Letter of the Law
The Spiritual Significance of the Fourth of July
The Fourth of July is the time of year when people in the U.S. usually enjoy fireworks, parades, and town festivals. But for me, it is also a spiritual and grateful time. Ever since I was a kid, I’ve known how much our freedoms mean because I grew up hearing stories of our history. My dad served in the military for 28 years and worked as a high school history teacher. I grew up learning about the Revolutionary War and hearing about how hard the people and our Founding Fathers fought to get the rights we celebrate to this day. Many of the people who voted and signed the Declaration of Independence lost everything in the war and never recovered. The document itself states as much. While it mostly lists our rights and freedoms and talks about how much of a knucklehead King George III was, my favorite phrase is at the very end. The last sentence states, “And for the support of this Declaration, with a firm reliance on the protection of divine Providence, we mutually pledge each other our Lives, our Fortunes, and our sacred Honor.” I think that’s such a fantastic sentence. It shows just how much they were willing to give — their lives, fortunes, and honor — in the pursuit of freedom. The fact that our Founding Fathers put everything on the line is what makes the Fourth of July so spiritually important to me. My family has also done everything we could to continue our Founding Fathers’ ideals. In addition to my dad serving in the military, both my grandfathers enlisted to fight for our country during World War II. When I came of age, I tried to enlist myself, but unfortunately, I was turned down because my hearing was bad. “It shows just how much they were willing to give — their lives, fortunes, and honor — in the pursuit of freedom.”

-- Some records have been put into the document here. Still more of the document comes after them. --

{"formula": "rhombohedral AlGaO₃", "sg": "R32, #155", "experimental value": "AlGaO3 (alloy, R-3c): band gap = 6.45 eV (film, XPS energy-loss onset)", "xc": "GW (G0W0 from PBE)", "calculated minimum direct band gap [eV]": 6.479}
{"formula": "cubic NiNa₂F₆", "sg": "Fm-3m, #225", "xc": "HSEsol", "calculated minimum direct band gap [eV]": 3.921}
{"formula": "trigonal Al₆P₅N", "sg": "P31m, #157", "xc": "DFT-PBEsol", "formation energy per atom [eV/atom]": -0.66}
{"formula": "Mo₂WS₆", "case": "2D slab, biaxial strain ε_∥ = +1.2%", "xc": "Stillinger-Weber (force field)", "ΔE vs. the undeformed cell [meV per atom]": 3.476, "mean in-plane 2D stress (positive = tensile) [N/m]": 1.597}
{"formula": "orthorhombic Nb₃TaN₄", "sg": "Pmmm, #47", "xc": "DFT-PBEsol", "DOS within ~0.2 eV of E_F [states/eV per atom]": 0.419}
{"formula": "B33 ZrCu", "case": "biaxial ε_∥ = -1.5%, (100) plane", "xc": "PET-OMat-S (machine-learned potential)", "volume per atom [Å³/atom]": 17.3}
{"formula": "hexagonal MnTe", "sg": "P6₃/mmc, #194", "case": "external pressure of 0.5 GPa", "experimental value": "MnTe (P63/mmc) at ambient pressure: band gap = 1.3 eV (approximate)", "xc": "DFT-PBEsol", "calculated energy gap [eV]": 0.00}
{"formula": "Ca3Mn2O6", "sg": "R-3c", "xc": "PBE+U", "largest atomic spin magnetic moment [Bohr magnetons]": 4.530}
{"formula": "orthorhombic TiCaO₃", "sg": "Amm2, #38", "experimental value": "TiCaO3 (orthorhombic perovskite, Pnma): smallest direct gap = 3.5 eV (Gamma-Gamma, approximate)", "xc": "GLLB-SC", "calculated minimum direct band gap [eV]": 4.974}
{"formula": "tetragonal Zr₂HfO₆", "sg": "I4/mmm, #139", "case": "external pressure of 1.5 GPa", "xc": "DFT-PBE", "relative volume change [%]": -0.614}
{"formula": "tetragonal NbZrSr₂O₆", "sg": "P4/mmm, #123", "case": "external pressure of 8 GPa", "xc": "DFT-r2SCAN", "cell parameter a [Å]": 4.037, "cell parameter along the c axis [Å]": 8.088, "crystal density [g/cm3]": 5.737, "average nearest-neighbor distance [Å]": 2.174, "shortest O–neighbor distance in the first coordination shell [Å]": 1.983, "longest O–neighbour distance in the first coordination sphere [Å]": 2.061}
{"formula": "rhombohedral Zn₃Cd₂S₃Se₂", "sg": "R3m, #160", "case": "biaxial ε_∥ = +0.8%, (0001) plane", "xc": "DFT (LDA)", "cell parameter a [Å]": 3.981, "cell parameter along the c axis [Å]": 48.53, "crystal density [g/cm3]": 5.048, "average nearest-neighbor distance [Å]": 2.404, "shortest Zn–neighbor distance in the first coordination shell [Å]": 2.288, "longest Zn–neighbour distance in the first coordination sphere [Å]": 2.431}
{"formula": "gamma-AlTi", "sg": "P4/mmm, #123", "case": "uniaxially strained by +2% along [100]", "xc": "EAM (force field)", "remark": "without LO-TO splitting", "highest phonon wavenumber at q = 0 (without LO–TO splitting) [cm^-1]": 408}
{"formula": "GeSnO3", "sg": "Amm2", "xc": "DFT-PBEsol", "volume per atom [Å³/atom]": 13.9}
{"formula": "ScH2F", "sg": "P4/mmm", "case": "on the lattice of InH2F", "xc": "PW91", "G_H [GPa]": 22.60, "modulus of elasticity (Hill average) [GPa]": 58.23, "elastic tensor component C11 [GPa]": 130.9, "elastic tensor component C12 [GPa]": 5.74, "elastic tensor component C13 [GPa]": 0.66}
{"formula": "MnPS3", "sg": "C2/m", "case": "+2.25% uniaxial strain along [010]", "xc": "DFT-r2SCAN", "magnetic moment per atom [μB/atom]": 0.00}
{"formula": "trigonal GaInSe₂", "sg": "P-3m1, #164", "case": "biaxial ε_∥ = -1.2%, (0001) plane", "xc": "DFT (LDA)", "hole effective mass (harmonic mean over directions) [mₑ]": 0.173, "ΔE vs. the undeformed cell [meV per atom]": 2.642, "avg. in-plane stress (+ = tension) [GPa]": -1.278}
{"formula": "CrAl2B2", "sg": "Imm2", "xc": "DFT-PBEsol", "formation energy per atom [eV/atom]": 0.09}
{"formula": "IrMn", "sg": "P4/mmm", "case": "-3% uniaxial strain along [110]", "xc": "DFT-PBEsol", "calculated energy gap [eV]": 0.00}
{"formula": "orthorhombic ZrGeO₄", "sg": "Pmn2₁, #31", "xc": "MS2", "electron band mass [mₑ]": 0.37}
{"formula": "rhombohedral Sc₂SrB₂O₇", "sg": "R32, #155", "xc": "DFT-r2SCAN", "volume per atom [Å³/atom]": 16.6}
{"formula": "YP", "sg": "Fm-3m", "xc": "DFT-PBEsol", "DOS within ~0.2 eV of E_F [states/eV per atom]": 0.114, "G_H [GPa]": 61.99, "modulus of elasticity (Hill average) [GPa]": 151.8, "elastic tensor component C11 [GPa]": 221.0, "elastic tensor component C12 [GPa]": 27.08, "elastic tensor component C44 [GPa]": 45.59}
{"formula": "SnSiGeAs4", "sg": "P2", "case": "-1% biaxial strain in the (001) plane", "xc": "DFT-PBE", "ΔE vs. the undeformed cell [meV per atom]": 1.283, "avg. in-plane stress (+ = tension) [GPa]": -0.835}
{"formula": "cubic Bi", "sg": "Fm-3m, #225", "experimental value": "Bi (R-3m): volume = 35.38 Å³/atom (diffraction)", "xc": "PBE+rVV10L", "volume per atom [Å³/atom]": 31.2}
DFT results

Compound; Symmetry; System; Method; Result; experiment
CGe2; I4_1/amd; -; DFT-PBEsol; density of states within about 0.2 eV of the Fermi level 0.188 states/eV per atom; -
Mo3Cu; P2/m; -; AM05; "density of states within about 0.2 eV of the Fermi level 0.768 states/eV per atom; mean Fermi velocity 4.080 10⁵ m/s"; -
MgZr2Ga; P4/mmm; -; SG4; density of states within about 0.2 eV of the Fermi level 0.779 states/eV per atom; -
Hf2TiSe3Te3; P3m1; at 1.5 gigapascals; TM; density of states within about 0.2 eV of the Fermi level 0.280 states/eV per atom; -
SrTa2Si2C; P4/mmm; -; DFT-HSE06; "density of states within about 0.2 eV of the Fermi level 0.264 states/eV per atom; shear modulus (Hill average) 76.55 GPa; Young's modulus (Hill average) 195.7 GPa; elastic constant C11 299.4 GPa; elastic constant C12 142.3 GPa; elastic constant C13 63.38 GPa"; -
Ni2CuGa; P4/mmm; -; DFT-r2SCAN; density of states within about 0.2 eV of the Fermi level 0.311 states/eV per atom; -
Ni3AgN; Pm-3m; (001) plane strained biaxially by -3%; DFT (LDA); "density of states within about 0.2 eV of the Fermi level 0.974 states/eV per atom; largest spin moment on one atom 0.000 μB; energy relative to the unstrained cell 27.35 meV/atom; mean in-plane stress, positive in tension -14.85 GPa"; -
Zr3NiO; Cmcm; (010) plane strained biaxially by +1.5%; DFT-HSE06; "density of states within about 0.2 eV of the Fermi level 0.467 states/eV per atom; energy relative to the unstrained cell 6.921 meV/atom; mean in-plane stress, positive in tension 4.487 GPa"; -
YPtSn; P63mc; -; DFT-PBEsol; density of states within about 0.2 eV of the Fermi level 0.600 states/eV per atom; -
BaAl2C2; P-3m1; -; DFT-r2SCAN; density of states within about 0.2 eV of the Fermi level 0.173 states/eV per atom; -
Mg5Y3; I4/mmm; -; HISS; density of states within about 0.2 eV of the Fermi level 0.475 states/eV per atom; -
ordered Sn0.5Ge2.5C; R3m; (0001) plane strained biaxially by +1.5%; DFT-r2SCAN; "density of states within about 0.2 eV of the Fermi level 0.061 states/eV per atom; energy relative to the unstrained cell 4.607 meV/atom; mean in-plane stress, positive in tension 2.548 GPa"; -
Lu5Co4Cu; P4/mmm; -; DFT-HSE06; "density of states within about 0.2 eV of the Fermi level 0.522 states/eV per atom; spin polarisation near the Fermi level -5.00 %; largest spin moment on one atom 1.612 μB"; -
LaWN2; P4/mmm; -; TM; "density of states within about 0.2 eV of the Fermi level 0.345 states/eV per atom; mean Fermi velocity 6.541 10⁵ m/s"; -
HfZrInN; P-3m1; -; DFT-r2SCAN; density of states within about 0.2 eV of the Fermi level 0.365 states/eV per atom; -
TiAl2; Cmmm; [100]–[001] shear strain: +6.75%; mBEEF; "density of states within about 0.2 eV of the Fermi level 0.399 states/eV per atom; energy relative to the unstrained cell 20.75 meV/atom; shear stress 6.423 GPa"; -
CoNi2Mn; R-3m; -; DFT-HSE06; "density of states within about 0.2 eV of the Fermi level 0.393 states/eV per atom; spin polarisation near the Fermi level -43.95 %; largest spin moment on one atom 3.999 μB"; -
antifluorite Rh2As; -; -; r2SCAN+SOC; "density of states within about 0.2 eV of the Fermi level 0.347 states/eV per atom; mean Fermi velocity 8.010 10⁵ m/s; Drude plasma energy (mean over directions) 6.254 eV; resistivity times mean free path, ρλ (mean over directions) 10.42 10⁻¹⁶ Ω m²"; -
ordered LaP0.5Sb0.5; P4/mmm; lattice fixed to that of La2AsSb; TM; density of states within about 0.2 eV of the Fermi level 0.097 states/eV per atom; -
NbAg3; P4/nmm; -; DFT-r2SCAN; density of states within about 0.2 eV of the Fermi level 0.542 states/eV per atom; -
HfCoGe2; P4/nmm; (110) plane strained biaxially by +3%; r2SCAN+rVV10; "density of states within about 0.2 eV of the Fermi level 0.436 states/eV per atom; energy relative to the unstrained cell 25.73 meV/atom; mean in-plane stress, positive in tension 8.380 GPa"; -
CoNi3; R-3m; -; DFT-r2SCAN; "density of states within about 0.2 eV of the Fermi level 1.061 states/eV per atom; mean Fermi velocity 3.466 10⁵ m/s; spin polarisation near the Fermi level -73.69 %; largest spin moment on one atom 1.940 μB"; CoNi3 (alloy, Fm-3m): ordered moment 1.9 μB (for Co, neutron diffuse scattering)
Cr6PdPtN2; Fm-3m; -; optB88-vdW; density of states within about 0.2 eV of the Fermi level 1.391 states/eV per atom; -
Co2Pt2Al; C2/m; -; TASK; "density of states within about 0.2 eV of the Fermi level 0.627 states/eV per atom; spin polarisation near the Fermi level -52.39 %; largest spin moment on one atom 1.993 μB"; -
LaPdBi2; P4/nmm; -; DFT (LDA); density of states within about 0.2 eV of the Fermi level 0.663 states/eV per atom; -
TaNb2W2Ru; Cmmm; -; GAM; density of states within about 0.2 eV of the Fermi level 0.876 states/eV per atom; -
Al2Sn2Se3S; Fmm2; uniaxial [010] strain of -4.5%; DFT-HSE06; "density of states within about 0.2 eV of the Fermi level 0.208 states/eV per atom; energy relative to the unstrained cell 4.946 meV/atom; uniaxial stress, positive in tension -1.622 GPa"; -
MgLaPdSi2; I-4m2; -; HSE12+SOC; density of states within about 0.2 eV of the Fermi level 0.192 states/eV per atom; -
CrCoNi2; P4/mmm; lattice fixed to that of CrCoPt2; WC; "density of states within about 0.2 eV of the Fermi level 2.059 states/eV per atom; mean Fermi velocity 1.724 10⁵ m/s; spin polarisation near the Fermi level 3.21 %; largest spin moment on one atom 2.753 μB"; -
Ba2Cu2CoO2S2; I4/mmm; at 9 gigapascals; DFT-PBEsol; "density of states within about 0.2 eV of the Fermi level 0.333 states/eV per atom; spin polarisation near the Fermi level -52.75 %; largest spin moment on one atom 1.489 μB"; Ba2Cu2CoO2S2 (I4/mmm) at ambient pressure: ordered moment 4.5 μB (for Co, 5 K, powder neutron diffraction)
Mg3Rh4Al; P4/mmm; -; optB86b-vdW; density of states within about 0.2 eV of the Fermi level 0.452 states/eV per atom; -
In5N2AsSb2; R3m; -; DFT (LDA); density of states within about 0.2 eV of the Fermi level 0.205 states/eV per atom; -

Calculated properties

Ti2TaNbB8 in Pmmm, no. 47, ε_biax = +3% in the (100) plane; PET-OMat-S (machine-learned potential); energy relative to the unstrained cell: 28.56 meV/atom; mean in-plane stress, positive in tension: 16.12 GPa
Pb2SSe in P4/mmm, no. 123, +2% uniaxial deformation along [001]; MACE-MPA-0 (machine-learned potential) (remark: without LO-TO splitting); highest zone-center phonon: 80 cm⁻¹
beta-quartz GeO2; WC; electron effective mass: 0.38 electron masses
Cu2CdSnO4 in P-3m1, no. 164, ε_biax = +1.5% in the (0001) plane; r2SCAN; volume: 14.7 Å³ per atom
TaWC2 in P4/mmm; optB86b-vdW; volume: 10.8 Å³ per atom
ReO3 in P6322, no. 182, ε_biax = -3% in the (0001) plane; PBEsol; density of states within about 0.2 eV of the Fermi level: 0.227 states/eV per atom; energy relative to the unstrained cell: 19.24 meV/atom; mean in-plane stress, positive in tension: -9.173 GPa
WMo2S4Se2 in Cm, no. 8, -1.5% uniaxial deformation along [010]; PBE+D3(BJ); volume: 17.9 Å³ per atom
In3GaN4 in Pm, no. 6; GFN1-xTB (tight binding); elastic Debye temperature: 309.3 K
ZrWN in P3m1, no. 156; SevenNet-0 (machine-learned potential); volume: 14.1 Å³ per atom
HfVO4 in R-3m; PBEsol; density of states within about 0.2 eV of the Fermi level: 0.488 states/eV per atom; spin polarisation near the Fermi level: 100 %; largest spin moment on one atom: 1.076 μB
NiSe in R3m; SevenNet-0 (machine-learned potential) (remark: doubtful: it includes the strain energy of another functional's geometry); energy relative to the P4/nmm structure: -54.09 meV/atom
FeS in P4/nmm, no. 129, P = 2 GPa; PBEsol (remark: doubtful); density of states within about 0.2 eV of the Fermi level: 0.537 states/eV per atom; mean Fermi velocity: 3.156 10⁵ m/s
Rh5Ni in P-6m2, no. 187; PBEsol (remark: doubtful); density: 12.08 g/cm³
AlB5P6 in Amm2, no. 38; PBE+D3(BJ); volume: 16.3 Å³ per atom
ZrV2P12 in C2/c, no. 15; PBE; lattice constant a: 16.66 Å; lattice constant b: 6.062 Å; lattice constant c: 11.05 Å; β of the conventional cell: 115.6 °
Sc3Y2N5 in I4/mmm, no. 139; PBEsol; formation energy: -1.95 eV per atom
In2Al2PAs3 in Pmm2, no. 25; AM05 (remark: doubtful: it includes the strain energy of another functional's geometry); formation energy: -0.32 eV per atom
Bi2O3 in P42/mcm, no. 132; r2SCAN; lattice constant a: 5.463 Å; lattice constant c: 5.650 Å; density: 9.177 g/cm³; mean distance to the nearest neighbour: 2.346 Å; vs observed: Bi2O3 (bismite, P21/c): density 9 g/cm³
Ga2Al2GeO8 in C2/m, no. 12, -2.4% uniaxial deformation along [001]; PBE; volume: 10.8 Å³ per atom
YMnSi in P4/nmm, no. 129; PBEsol; density of states within about 0.2 eV of the Fermi level: 0.797 states/eV per atom; spin polarisation near the Fermi level: -38.64 %; largest spin moment on one atom: 1.877 μB
Mn3AsF12 in Im-3m, no. 229; r2SCAN; largest spin moment on one atom: 4.370 μB
SnGe3Te4 in C2/m, no. 12; PET-OMAD-S (machine-learned potential) (remark: without LO-TO splitting); highest zone-center phonon: 150 cm⁻¹
NiTaNbMo3 in Cmm2, no. 35; PBEsol; density of states within about 0.2 eV of the Fermi level: 0.763 states/eV per atom
SiGe5N8 in Pm, no. 6, ε_biax = -1.5% in the (001) plane; PBEsol; energy relative to the unstrained cell: 6.483 meV/atom; mean in-plane stress, positive in tension: -5.682 GPa
YSc2N3 in P-3m1, no. 164; PBE (remark: doubtful); elastic constant C44: 133.1 GPa; Poisson's ratio (Hill average): 0.200; longitudinal speed of sound in a polycrystal: 8.629 km/s; transverse speed of sound in a polycrystal: 5.283 km/s; elastic Debye temperature: 746.5 K
WMo3S8 in P-6m2, +1% biaxial strain in the (0001) plane; GFN1-xTB (tight binding) (remark: doubtful: it relaxed to a cell whose proportions differ from the given one's by over 8%); volume: 17.9 Å³ per atom
Ba2SrHfTi2O9 in Cmmm, no. 65, ε_biax = +2% in the (001) plane; MACE-MPA-0 (machine-learned potential); energy relative to the unstrained cell: 10.07 meV/atom; mean in-plane stress, positive in tension: 5.754 GPa
CdHgSTe in P3m1, no. 156, biaxially strained by +1.6% in the (0001) plane, cell otherwise fixed; r2SCAN; energy relative to the unstrained cell: 4.329 meV/atom; mean in-plane stress, positive in tension: 1.503 GPa
CuInOS in Pmm2, no. 25; PBE; volume: 17.8 Å³ per atom
Ga2PAs in Cm, no. 8; PBE (remark: doubtful: it includes the strain energy of another functional's geometry); formation energy: -0.36 eV per atom
Cs2Sn2Cl3Br3 in P-4m2, no. 115; PBE+D3; calculated band gap: 0.70 eV; vs observed: CsSnCl1.5Br1.5 (alloy, Pm-3m): band gap 2.26 eV (diffuse reflectance)
Sn2SSe in Amm2, no. 38, P = 1 GPa; PBE0@PBE; calculated smallest direct gap: 1.287 eV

One of my favorite family stories involves one of my ancestors who came to America as a Hessian mercenary soldier to fight for the British army. Although he was paid to fight against the colonists, he defected and instead enlisted in the revolutionary cause. It all goes back to the idea of what we are willing to do for our freedom and for the freedom of our kids and grandkids. The Fourth of July reminds us how grateful we ought to be for the rights enshrined in the Constitution and Bill of Rights, which the government can’t touch. In many places around the world, this is not the case. We function with limited government, while other countries function with limited citizenship. There, the government has all power. As I was growing up, the importance of our freedoms was instilled in me, both in and out of school. I always looked forward to the annual town festivals, parades, games, races, barbecues, and fireworks. But I never forgot what the Fourth of July truly represented. Even before I learned history in school, my dad instilled in me a love for our country and what our ancestors did to fight for our freedoms. My love for the Fourth of July is built on a lifetime of appreciation for what that holiday truly stands for. My grandfathers and father taught me the significance of our freedoms, and that’s something I will pass on to my own children and keep with me for the rest of my days.